VIRGINIA CITY - A fire that ignited in construction debris in the basement of the Fourth Ward School in Virginia City early Friday morning could have destroyed the 131-year-old building had it not been for the sprinkler system installed during a 1986 renovation.
"Sprinkler systems are a must. A lot of people get concerned because you have to alter a historic building to put a sprinkler system in, but in this particular case it probably saved significant damage if not the building itself," said Storey County Fire Division Chief Eric Guevin.
A smoke alarm went off about 4 a.m.

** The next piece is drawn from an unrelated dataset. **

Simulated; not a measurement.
{"material": "amorphous Sb₃₈S₆₂", "nominal_atomic_percent": {"S": 62.0, "Sb": 38.0}, "how_its_cells_were_made": "A learned potential (a NEP) cooled 6 melts of about 100 atoms (starting temperature 1200 K) at 0.7 K/ps, under 0.3 GPa, and another, PET-MAD, annealed them. VASP, in r²SCAN+rVV10 without spin, then relaxed each glass's atoms and volume at 0 K. The melts were cooled under a load, which was chosen to bring six trial glasses near their measured densities. So fast a quench leaves more disorder than a real glass has, and the composition may really crystallise or unmix.", "cell": "Number 2 of 5. One cell's values scatter about the glass's.", "atoms_in_the_cell": {"S": 62, "Sb": 38}, "structure": {"method": "A learned potential's quench, last relaxed in r²SCAN+rVV10 by our DFT code.", "cubic_cell_side_angstrom": 13.995, "positions_angstrom": {"S": [[0.85, 9.96, 11.06], [13.87, 5.99, 12.31], [0.69, 9.35, 4.35], [3.97, 1.45, 9.74], [6.53, 1.57, 0.86], [5.17, 6.77, 5.89], [3.42, 8.67, 2.58], [7.0, 2.82, 8.22], [3.45, 13.83, 0.25], [6.37, 6.47, 9.27], [8.69, 7.58, 4.41], [12.74, 12.68, 10.61], [1.15, 1.44, 12.12], [8.38, 8.58, 7.5], [3.2, 10.57, 13.65], [10.06, 4.09, 4.51], [8.15, 7.87, 11.83], [0.08, 4.85, 3.91], [10.73, 10.96, 7.92], [4.05, 12.12, 10.25], [5.02, 0.22, 6.23], [1.74, 6.06, 1.11], [10.12, 1.78, 7.12], [13.68, 6.97, 8.5], [10.21, 8.36, 0.51], [13.05, 3.58, 7.2], [11.64, 3.68, 1.24], [7.92, 12.67, 6.87], [10.71, 0.41, 1.75], [3.49, 5.79, 11.57], [11.41, 9.67, 3.81], [7.79, 10.99, 10.39], [12.79, 13.69, 7.49], [5.02, 8.77, 11.22], [6.53, 0.03, 11.85], [13.69, 12.51, 3.22], [5.35, 9.98, 7.75], [1.95, 6.68, 6.3], [6.42, 8.45, 0.87], [9.51, 2.08, 12.77], [3.37, 3.66, 6.58], [2.29, 11.4, 7.17], [11.39, 9.2, 10.95], [10.58, 11.82, 13.09], [8.11, 5.13, 1.74], [9.49, 13.71, 9.85], [13.85, 9.05, 0.29], [6.44, 3.56, 4.54], [6.19, 9.78, 4.29], [10.68, 12.9, 4.82], [3.88, 1.94, 3.02], [6.45, 3.59, 11.46], [0.52, 2.17, 1.56], [13.92, 12.48, 13.95], [8.71, 11.41, 2.17], [11.8, 7.0, 5.68], [4.34, 4.07, 0.5], [12.19, 2.04, 10.3], [10.09, 5.82, 8.98], [1.34, 4.01, 9.88], [3.27, 11.82, 3.87], [1.24, 0.77, 5.14]], "Sb": [[13.41, 6.55, 0.63], [3.4, 1.65, 5.3], [4.86, 1.76, 12.99], [10.05, 6.05, 3.0], [12.9, 4.37, 9.6], [7.11, 1.66, 6.04], [12.86, 11.21, 5.09], [8.34, 3.05, 3.0], [10.51, 7.32, 12.27], [12.8, 2.79, 3.28], [1.87, 8.59, 12.82], [8.23, 9.63, 13.71], [3.46, 5.42, 4.8], [11.73, 1.58, 13.82], [13.71, 5.66, 6.25], [11.39, 7.76, 8.07], [8.18, 0.19, 13.66], [11.1, 11.95, 1.49], [1.96, 4.53, 13.13], [5.14, 10.34, 2.09], [7.07, 13.1, 9.21], [6.78, 8.92, 9.4], [13.09, 11.49, 8.49], [3.23, 10.11, 9.03], [8.04, 6.13, 7.49], [5.21, 11.03, 12.15], [4.94, 3.69, 9.43], [6.32, 7.38, 3.68], [1.47, 1.57, 9.7], [10.31, 13.32, 7.28], [1.46, 10.75, 2.42], [12.79, 10.9, 12.25], [3.07, 9.78, 5.27], [1.83, 13.07, 12.5], [5.54, 5.48, 12.89], [9.82, 2.19, 9.62], [9.3, 10.73, 4.51], [1.9, 0.41, 2.57]]}}, "density": {"method": "The volume that VASP's r²SCAN+rVV10 gave after the learned potential's quench.", "known_error": "It was about 4% under the measured density in 32 chalcogenide glasses and films.", "g_per_cm3": 4.01}, "thermal_conductivity": {"method": "Calculated by the harmonic theory of Allen and Feldman, in r²SCAN+rVV10 without spin, by our plane-wave PAW DFT code. That relaxed the cell's atoms again at its volume, to 0.003 eV/Å, and found its force constants by perturbation theory, at 300 eV and Γ. They were interpolated to 4×4×4 wavevectors, with the long-ranged forces of the Born charges. A mode's diffusivity sums its couplings to the others by the heat flux, and we gave that sum's delta function a Gaussian's standard deviation of 0.5 meV, which is four spacings of the lower half of the modes. The modes have Bose–Einstein statistics, and the structure is frozen at every temperature. Anharmonicity, the long free paths of sound waves, any electrons' heat and a film's interfaces are left out.", "known_error": "It usually reads low, and it failed its check on changes. For about 35 chalcogenide glasses and films at room temperature, it gave a median of about 0.75 of the measured value, and 0.6 to 1.15 for eight in ten. Most bulk selenides read about 0.7, as did Ge₂Sb₂Te₅, the best-measured film, while one laboratory's films and two Te-rich glasses mostly read high. It followed the changes among bulk Ge–Ga–Se glasses, but among like tellurides it did worse than assuming none. Other temperatures are unchecked, and many such glasses soften or crystallise below 600 K.", "at_300_k_w_per_m_k": 0.217, "along_x_y_and_z_at_300_k_w_per_m_k": [0.255, 0.18, 0.217], "by_temperature_w_per_m_k": {"100 K": 0.168, "150 K": 0.193, "200 K": 0.206, "250 K": 0.213, "300 K": 0.217, "400 K": 0.222, "500 K": 0.224, "600 K": 0.225}}, "dielectric_response": {"method": "Perturbation theory in r²SCAN+rVV10 by our DFT code, on one shifted k-point, with the ions' part from the harmonic modes at Γ. One soft mode can dominate that part in a cell.", "known_error": "These weren't checked against measurements, and defect levels in a quenched cell's gap can inflate them. In 99 chalcogenide cells the electronic constant was a median 6% above that of a method in VASP, and the static one 9%. In this cell, the program warned that the k-points may be too few for this response.", "electronic_dielectric_constant": 8.6, "static_dielectric_constant": 23.2, "mean_born_charges_e": {"S": -2.07, "Sb": 3.38}}, "notes_on_the_results": {"remarks": ["One melt gave no relaxation. The relaxation stalled."]}, "run_times": ["r²SCAN+rVV10 relaxation, perturbation theory with a field and Allen–Feldman sums in our DFT code (100 atoms): 576 s on 16 vCPUs (AMD EPYC)."]}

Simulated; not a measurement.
{"formula": "AgMg3(CO3)4", "space_group": "C2", "property": "refractive index and optical absorption", "method": {"name": "r²SCAN by independent particles, moved to HSE06's gap, without excitons, local fields, phonons or spin–orbit coupling", "program": "dft", "known_error": "We have no test on magnets, and in our tests on 54 other crystals with direct gaps over 1.2 eV, it missed the refractive index measured below the gap by 3% on average."}, "notes": ["The onsets share the error of HSE06's gap. We have no test on such magnets, and in our tests on 44 magnetic insulators of 3d metals HSE06 missed the measured gap by 0.7 eV on average.", "The remaining notes are on the crystal's structure and ground state.", "r²SCAN can choose the wrong magnetic order, or give one to a crystal that really has none."], "caution": "Some of these results are doubtful; see the notes after them.", "values": {"refractive_index_at_long_wavelengths": 2.03, "electronic_permittivity": 4.14, "refractive_index_at_589_nm": 1.37, "refractive_index_at_589_nm_by_polarisation": {"along a": 0.74, "perpendicular to the ab plane": 1.54, "along b": 1.69}, "birefringence_at_long_wavelengths": 0.582, "birefringence_at_589_nm": 0.947, "abbe_number": null, "onset_of_direct_absorption_at_1_per_μm_eV": 1.49, "onset_above_band_gap_eV": 0.0, "onset_of_direct_absorption_at_10_per_μm_eV": 1.5, "direct_absorption_at_589_nm_per_μm": 9.1, "efficiency_of_an_ideal_solar_cell_0.5_μm_thick_by_direct_absorption_percent": 32.2}, "structure": {"cell": {"a": 7.504, "b": 9.54, "c": 6.069, "beta": 111.6}, "sites": [["Ag", "2a", 0, 0, 0], ["Mg", "2a", 0, 0.4223, 0], ["Mg", "4c", 0.227, 0.7393, 0.5423], ["C", "2b", 0, 0.0073, 0.5], ["C", "2b", 0, 0.4666, 0.5], ["C", "4c", 0.229, 0.697, 0.0447], ["O", "2b", 0, 0.6012, 0.5], ["O", "2b", 0, 0.8742, 0.5], ["O", "4c", 0.0676, 0.3993, 0.3648], ["O", "4c", 0.0816, 0.0755, 0.3805], ["O", "4c", 0.1783, 0.7609, 0.194], ["O", "4c", 0.2044, 0.2629, 0.0923], ["O", "4c", 0.2171, 0.561, 0.0286]], "relaxed_in": "r²SCAN", "starting_structure": "a calculated one from the Alexandria database"}, "ground_state": {"method": "r²SCAN", "program": "dft", "energy_above_hull_meV_per_atom": 22, "magnetic_order": "antiferromagnetic", "kind_of_order_is_decided_in_this_method": false}, "notes_on_the_results": {"notes": ["Every transition is moved up by 0.94 eV, which makes the least direct gap 1.49 eV, as in HSE06. That is also its band gap.", "The transition across r²SCAN's least direct gap is weak: its Kane energy 2|p|²/m is 0.12 eV, as a mean over polarisations. No transition at that point up to 3.0 eV higher has a mean Kane energy of 1 eV. But absorption is strong just above that gap, so the transition across the least direct gap doesn't describe the edge.", "The polarisations' onsets lie close together: their spread, from where one reaches 1 per μm to where all do, is 0.05 eV.", "Up to 8 eV, the mean ε₂, smoothed, has peaks of 6.0 at 1.6 eV, 1.5 at 2.4 eV and 0.81 at 4.4 eV.", "Light of 589 nm lies above the direct gap, so the index there is the real part of a complex one, which we haven't tested and which can change fast with the wavelength. The mean index rises by 0.0215 from 656 to 486 nm, for an Abbe number of 17.2, which doesn't count, since the crystal absorbs at or near those wavelengths.", "Sunlight (AM1.5G) offers 29.4 mA/cm² above the band gap of 1.49 eV, of which a film 500 nm thick on a mirror, with no reflection at its front, absorbs 29.3. With only the radiative loss of a perfect absorber with that gap, a film's efficiency would be 32.2%. That is as uncertain as the absorption near the edge.", "The shift exceeds the gap that it corrects, so the strength of the absorption near the edge is uncertain. Where that absorption is strong, the index is uncertain too, even at long wavelengths. In a magnet one shift for all transitions is crude, and those within an ion's own shell, which colour many such crystals, are missing. Local fields, which are strong in a molecule or a molecular ion, would lower the index most along its bonds, and can halve the birefringence, though they hardly changed a carbonate's.", "The remaining notes are on the crystal's structure and ground state.", "The crystal's relaxation began in space group R32 with 20 atoms in the primitive cell, and didn't keep that symmetry.", "The magnetic order is undecided, since the states that were compared may fill their orbitals differently.", "Against the structure on which the magnetic orders were first compared, the lowest one's relaxation shifts atoms by up to 0.26 Å.", "Without a U, the gap in r²SCAN of a compound with moments on an open d shell can be several times too narrow."]}, "run_times": {"this_property": ["HSE06 single point with band energies (40 atoms, 24 k-points, bands at 6 k-points, spin-polarised): 3.1 min on 16 vCPUs (AMD EPYC).", "r²SCAN single point with independent-particle optics, 2 runs (40 atoms, 108 k-points, spin-polarised): 3.0 min (1 k-point for the optics, 49 empty bands) and 56 min (98 empty bands) on 16 vCPUs (AMD EPYC).", "Together these used 17 vCPU-hours."]}}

Friday morning and a short time later, the sprinkler heads activated, sounding a water flow alarm at the fire department, said Storey County Fire Chief, Gary Hames.
When crews arrived, there was smoke throughout the building, and flames in debris in the southwest corner of the basement contained by the sprinkler system, said Guevin.

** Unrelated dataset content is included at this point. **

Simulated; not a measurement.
{"material": "amorphous In₈₈Mg₁₂ oxide", "family": "amorphous oxide semiconductors", "design": {"base": "In", "second": "Mg", "second_percent": 12, "third": null, "third_percent": 0, "fourth": null, "fourth_percent": 0}, "nominal_atomic_percent": {"In": 36.07, "Mg": 4.92, "O": 59.02}, "method": "The learned potential PET-MAD-S 1.6 cooled 6 melts of about 100 atoms (starting temperature 3300 to 3500 K) at 73 to 230 K/ps, with its pressure corrected to DFT's, to 45% of their starting temperature, and then to 300 K in a few ps. r²SCAN+rVV10 then relaxed each glass's atoms and volume at 0 K. Springs kept the hot anions from pairing. So fast a quench leaves more disorder than a real glass has, and the composition may really crystallise or unmix. VASP then calculated the cells in r²SCAN+rVV10 at one k-point, without spin. A cell counts as relaxed if no force is over 0.15 eV/Å. A learned potential proposes how the ions follow a strain or a field, and directions in which it slides are pinned. That can leave one cell's modulus a fifth too high. The moduli are Voigt's averages, an upper bound. Neighbours are counted within 1.32 times the cation's usual distance to its three nearest anions, and their means are over the cations. The mean bond length averages each kind of bond's median. The formation energy is from the elements' crystals and molecules, whose runs had their own cutoff and k-meshes, with no correction. The electrons' responses are plain r²SCAN's. The spectrum is of independent electrons on a finer mesh, with the empty bands raised by HSE06's shift. Tauc's line is fitted where α is 30,000 to 200,000 per cm, and no gap is given where it ends well below the cells' lowest transitions. The index is at 633 nm, from ε∞ in a finite field, with that spectrum's dispersion.", "check_against_measurements": {"summary": "Against measurements on dense films and bulk glasses of oxides and oxynitrides, this method's mean error, and its root-mean-square error in a change, were: density 1% low and 5% (45 cases); Young's modulus 18% low and 21% (29 cases); index 1% high and 3% (34 cases); dielectric constant κ 3% low and 37% (76 cases); Tauc gap 13% low and 23% (31 cases, and 1 with no value). Over amorphous materials of all sorts, they were 1% high and 2% for 50 bond lengths, and 1% high and 13% for 53 coordination numbers. No formation energy or thermal conductivity was compared.", "properties": {"density": {"bar": "met", "least_change_taken_as_resolved": "12%"}, "Young's modulus": {"bar": "missed, with an error in a change of 21% (23% among films), against a bar of 11% and 64% for predicting no change", "least_change_taken_as_resolved": "26%"}, "refractive index": {"bar": "missed, with an error in a change of 4.1% among films, against a bar of 3.5% and 19% for predicting no change", "least_change_taken_as_resolved": "7%"}, "dielectric constant κ": {"bar": "missed, with an error in a change of 37% (45% among films), against a bar of 15% and 90% for predicting no change", "least_change_taken_as_resolved": "57%"}, "mean bond length": {"bar": "missed, with an error in a change of 2.7% among films, against a bar of 2% and 22% for predicting no change", "least_change_taken_as_resolved": "4%"}, "mean coordination number": {"bar": "missed, with an error in a change of 13% (15% among films), against a bar of 10% and 69% for predicting no change", "least_change_taken_as_resolved": "17%"}}}, "density_g_per_cm3": {"mean": 6.601, "standard_error": 0.015, "cells": 6}, "youngs_modulus_gpa": {"mean": 115.857, "standard_error": 2.775, "cells": 6}, "static_dielectric_constant": {"mean": 15.66, "standard_error": 0.396, "cells": 4}, "mean_coordination": {"mean": 5.545, "standard_error": 0.029, "cells": 6}, "mean_bond_length_angstrom": {"mean": 2.151, "standard_error": 0.003, "cells": 6}, "formation_energy_ev_per_atom": {"mean": -1.891, "standard_error": 0.006, "cells": 6}, "reuss_lower_bound_on_youngs_modulus_gpa": 109.259, "neighbours": {"In": {"O": {"number": 5.588, "median_distance_angstrom": 2.162}}, "Mg": {"O": {"number": 5.233, "median_distance_angstrom": 2.061}}, "O": {"In": {"number": 3.41, "median_distance_angstrom": 2.162}, "Mg": {"number": 0.444, "median_distance_angstrom": 2.061}}}, "run_times": ["melt and quench on the learned potential PET-MAD-S 1.6 (with VASP's single points, to correct its pressure), 6 runs (100 atoms): 3,429 to 8,575 s each on 16 vCPUs (AMD EPYC, Intel Xeon).", "r²SCAN+rVV10 relaxation in VASP, 6 runs (100 atoms): 562 to 2,569 s each on 16 vCPUs (AMD EPYC, Intel Xeon).", "r²SCAN response to a field in VASP, 4 runs (100 atoms): 2,502 to 6,013 s each on 16 vCPUs (AMD EPYC).", "r²SCAN+rVV10 force constants in VASP, 4 runs (100 atoms): 1,245 to 1,435 s each on 16 vCPUs (AMD EPYC, Intel Xeon).", "r²SCAN+rVV10 elastic constants in VASP, 6 runs (100 atoms): 1,219 to 2,636 s each on 16 vCPUs (AMD EPYC, Intel Xeon).", "HSE06 levels in VASP, 4 runs (100 atoms): 247 to 424 s each on 16 vCPUs (AMD EPYC).", "r²SCAN optical spectrum in VASP, 4 runs (100 atoms): 966 to 2,299 s each on 16 vCPUs (AMD EPYC, Intel Xeon)."]}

He suspects sawdust, bagged and discarded in a trash bin, created enough heat at it decomposed to spontaneously ignite.
"This is not malicious in nature," he said.
He said there is flood damage to the basement and minor smoke residue throughout the building.
Crews from Reno and Lyon County were initially called in to assist, but because the sprinklers worked so efficiently, they were not needed.
"The sprinkler system saved that historic building," Hames said.